[Instructions to follow]
According to the passage on the "rod of iron" line, why can one Hebrew word be read as either "break" or "rule"? Answer in one to three sentences.

[Exercise passage]
◇ ◇ ◇ ◇
Remember the prophecy about Judas as the scepter shall not depart from Judah until Shiloh comes and unto him shall the gathering of the people be. The scepter is the emblem of rulership. It's the same word in the Hebrew as rod here, but it's also the same word as a shepherd's rod.
So depending on the imagery, the word you shall break them, you know, in the Hebrew, the vowels are missing. So translators have to decide what vowels were implied between the consonants and the consonants of this word can be go more than one way. You can put different vowels in and you can either get the word break or rule.
You will rule them with a rod of iron and the word rule there actually means to shepherd. You will shepherd them with a rod of iron.
This seems to be the right meaning rather than break.
Our Hebrew text says break, but the Septuagint says rule. That is the Greek translation of the Old Testament. The Septuagint actually renders it rule.
And the reason we favor it is because the New Testament did.
This particular statement about Jesus ruling the nations with the rod of iron is mentioned three times in the book of Revelation. And it's always from the Septuagint, not you will break them, you will rule them.
Now it does say you'll dash them in pieces. So it's kind of breaking them could work. But the first line of verse nine apparently is not about him breaking but ruling because that's how the New Testament quotes it.
In Revelation chapter two and verse 27, it's one of the promises to the seven churches that they will reign with him with a rod of iron. In Revelation 12, 5, excuse me, the child, the male child that's born in chapter 12 says he is to rule the nations with a rod of iron. And then later on in chapter 19 and verse 15, when Jesus is seen on a white horse conquering the nations with the sword out of his mouth, it says, and he shall rule them with a rod of iron.
So this line from Psalm 2, 9 is used three times in Revelation. Speaking of his rule, not that he'll break them with a rod of iron, but he'll rule them. He'll shepherd the nations.
◇ ◇ ◇ ◇
[Information supplied]
DFT results

compound	space group	system	functional	result	observed
monoclinic Zn2Mg3O5	C2/m	-	DFT-LDA	unit-cell edge length a 9.828 angstrom; b lattice parameter 2.964 angstrom; cell length c 7.243 angstrom	-
rhombohedral Sb2SeTe2	R3m	Ge substitutional on Sb (Ge_Sb) (next to 3 Se and 3 Te), 1 in every 14 substituted	PBE+D3(BJ)	unit-cell edge length a 4.162 angstrom; cell length c 29.18 angstrom; mean distance between the dopant and its 6 nearest neighbours 2.907 angstrom; ΔV/V (per-atom volumes) -1.056 %	-
orthorhombic Ti2ZrPb3O9	Pmm2	-	DFT (PBEsol)	unit-cell edge length a 3.958 angstrom; b lattice parameter 11.77 angstrom; cell length c 4.279 angstrom	-
A15 Nb3Pb	Pm-3n	-	DFT (r2SCAN)	unit-cell edge length a 5.352 angstrom	a = 5.27 Å (diffraction)
cinnabar (HgS)	P3221	Sb substituting for S, 1 in 12	DFT (r2SCAN)	unit-cell edge length a 4.342 angstrom; cell length c 9.686 angstrom; mean distance between the dopant and its 2 nearest neighbours 2.659 angstrom; ΔV/V (per-atom volumes) 2.899 %	-
tetragonal GeO2	I41/amd	-	DFT (PBEsol)	unit-cell edge length a 3.722 angstrom; cell length c 9.106 angstrom; D_calc 5.508 g/cc; mean nearest-neighbour distance 1.878 angstrom; mean interatomic distance between germanium and its 6 nearest neighbouring atoms 1.895 angstrom	GeO2 (rutile, P42/mnm): density = 6.277 g/cm³
WSi2C3	P3m1	As substituting for C (site 4 of 6), 1 in 24	DFT (PBE)	unit-cell edge length a 3.134 angstrom; cell length c 16.47 angstrom; mean distance between the dopant and its 4 nearest neighbours 2.215 angstrom; ΔV/V (per-atom volumes) 2.775 %	-
tetragonal TiHf2N3	I4/mmm	Sn substitutional on Hf (Sn_Hf), 1 in every 10 substituted	DFT (PBE)	unit-cell edge length a 3.164 angstrom; cell length c 13.46 angstrom; mean distance between the dopant and its 6 nearest neighbours 2.237 angstrom; ΔV/V (per-atom volumes) 1.025 %	-
MgCdS2	R-3m	-	DFT (r2SCAN)	unit-cell edge length a 3.772 angstrom; cell length c 18.50 angstrom	-
Si3Ge5	P-43m	-	DFT (PBE)	unit-cell edge length a 5.649 angstrom	-
monoclinic ZnMgO2	Pm	Sn substitutional on Mg (Sn_Mg) (site 3 of 3), 1 in every 6 substituted	DFT (r2SCAN)	unit-cell edge length a 4.591 angstrom; b lattice parameter 3.261 angstrom; cell length c 9.872 angstrom; mean distance between the dopant and its 4 nearest neighbours 2.249 angstrom; ΔV/V (per-atom volumes) 4.144 %	-
full-Heusler InNi2Ti	-	-	DFT (r2SCAN)	unit-cell edge length a 6.072 angstrom	a = 6.099 Å (Cu2MnAl type)
monoclinic TaAlO4	C2/m	-	DFT (r2SCAN)	unit-cell edge length a 12.14 angstrom; b lattice parameter 3.781 angstrom; cell length c 6.463 angstrom	a = 12.135, b = 3.776, c = 6.449 Å (database entry for the structure in Z. Anorg. Allg. Chem. 596, on the paper's own axes)
InGaO3	P63/mmc	Sn substituting for Ga, 1 in 6	DFT (PBE)	unit-cell edge length a 3.408 angstrom; cell length c 12.31 angstrom; mean distance between the dopant and its 5 nearest neighbours 2.062 angstrom; ΔV/V (per-atom volumes) 3.420 %	-
monoclinic In6SbAs4P	Cm	-	DFT (PBEsol)	unit-cell edge length a 7.479 angstrom; b lattice parameter 12.95 angstrom; cell length c 7.108 angstrom	-
TiNbO4	P-421m	-	DFT (PBE)	unit-cell edge length a 4.768 angstrom; cell length c 6.023 angstrom	-
monoclinic Zn3Cd2O5	Cm	N substitutional on O (N_O) (site 2 of 5), 1 in every 15 substituted	DFT (PBE)	unit-cell edge length a 11.45 angstrom; b lattice parameter 3.363 angstrom; cell length c 8.412 angstrom; mean distance between the dopant and its 4 nearest neighbours 2.104 angstrom; ΔV/V (per-atom volumes) 0.052 %	-
tetragonal GeSi2	I-4m2	-	DFT (PBE)	unit-cell edge length a 3.939 angstrom; cell length c 16.66 angstrom	-
hexagonal GaInSe2	P-6m2	Hg substitutional on In (Hg_In), 1 in every 8 substituted	PBE+D3(BJ)	unit-cell edge length a 3.915 angstrom; cell length c 15.93 angstrom; mean distance between the dopant and its 4 nearest neighbours 2.698 angstrom; ΔV/V (per-atom volumes) -1.301 %	-
tetragonal ZnCuO2	P-4m2	Al substitutional on Zn (Al_Zn), 1 in every 8 substituted	DFT (PBE)	unit-cell edge length a 3.188 angstrom; cell length c 4.706 angstrom; mean distance between the dopant and its 4 nearest neighbours 1.795 angstrom; ΔV/V (per-atom volumes) -0.687 %	-
orthorhombic Ti2ZrHfO8	Pmm2	-	DFT (PBE)	unit-cell edge length a 3.907 angstrom; b lattice parameter 3.925 angstrom; cell length c 10.22 angstrom	-
YBCO (YBa2Cu3O7)	-	In substituting for Cu (5-fold site), 8.33% In	DFT (r2SCAN)	unit-cell edge length a 3.832 angstrom; b lattice parameter 3.907 angstrom; cell length c 11.70 angstrom; mean distance between the dopant and its 5 nearest neighbours 2.076 angstrom; ΔV/V (per-atom volumes) 1.947 %	-
Zr2TiN3	P-3m1	W substituting for Ti, 1 in 4	DFT (PBEsol)	unit-cell edge length a 3.156 angstrom; cell length c 7.655 angstrom; mean distance between the dopant and its 6 nearest neighbours 2.186 angstrom; ΔV/V (per-atom volumes) 0.125 %	-
triclinic AlGa2As3	P1	Ge substitutional on Al (Ge_Al) (site 1 of 2), 1 in every 4 substituted	DFT (PBEsol)	unit-cell edge length a 4.051 angstrom; b lattice parameter 6.994 angstrom; cell length c 10.68 angstrom; mean distance between the dopant and its 4 nearest neighbours 2.501 angstrom; ΔV/V (per-atom volumes) 1.294 %	-
wurtzite ZnS	-	-	DFT (PBE)	unit-cell edge length a 3.851 angstrom; cell length c 6.315 angstrom; D_calc 3.990 g/cc; mean nearest-neighbour distance 2.360 angstrom; min. internuclear distance 2.360 angstrom	a = 3.85, c = 6.29 Å (wurtzite), density = 4.09 g/cm³ (wurtzite 2H, X-ray density)
rhombohedral GeSb2Te4	R3m	-	r2SCAN+rVV10	unit-cell edge length a 4.241 angstrom; cell length c 42.02 angstrom; D_calc 6.290 g/cc; mean nearest-neighbour distance 2.964 angstrom; average interlayer spacing 14.01 angstrom	GeSb2Te4 (stable, layered, R-3m): density = 6.467 g/cm³ (calculated from lattice parameters)
rhombohedral SnTiMn2O6	R3	Bi substitutional on Ti (Bi_Ti), 1 in every 4 substituted	DFT (PBE)	unit-cell edge length a 5.350 angstrom; cell length c 14.52 angstrom; mean distance between the dopant and its 6 nearest neighbours 2.339 angstrom; ΔV/V (per-atom volumes) 2.844 %	-
rhombohedral GaScN2	R-3m	-	DFT-LDA	unit-cell edge length a 3.083 angstrom; cell length c 14.64 angstrom	-
monoclinic GeSiN2O	Cm	-	DFT (PBEsol)	unit-cell edge length a 5.649 angstrom; b lattice parameter 9.142 angstrom; cell length c 5.007 angstrom	-
D023 Al3Zr	-	Ga substitutional on Al (Ga_Al) (site 2 of 3), 16.7% Ga substitution	DFT (r2SCAN)	unit-cell edge length a 3.988 angstrom; cell length c 17.23 angstrom; mean distance between the dopant and its 12 nearest neighbours 2.927 angstrom; ΔV/V (per-atom volumes) -0.426 %	-
B2 FeCo	-	-	DFT (PBE)	unit-cell edge length a 2.850 angstrom; D_calc 8.232 g/cc; mean nearest-neighbour distance 2.468 angstrom; min. internuclear distance 2.468 angstrom	a = 2.86 Å (wairauite), density = 8.23 g/cm³ (wairauite, calculated from X-ray cell)
trigonal Bi2Mg3	-	Ag substitutional on Mg (Ag_Mg) (6-fold site), 1 in every 18 substituted	DFT (PBEsol)	unit-cell edge length a 4.668 angstrom; cell length c 7.254 angstrom; mean distance between the dopant and its 6 nearest neighbours 3.118 angstrom; ΔV/V (per-atom volumes) -0.560 %	-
◇ ◇ ◇ ◇
[Exercise result]
The vowels are missing in the Hebrew, so translators have to decide which ones were implied between the consonants. Depending on the vowels put in, the consonants of this word can give either "break" or "rule."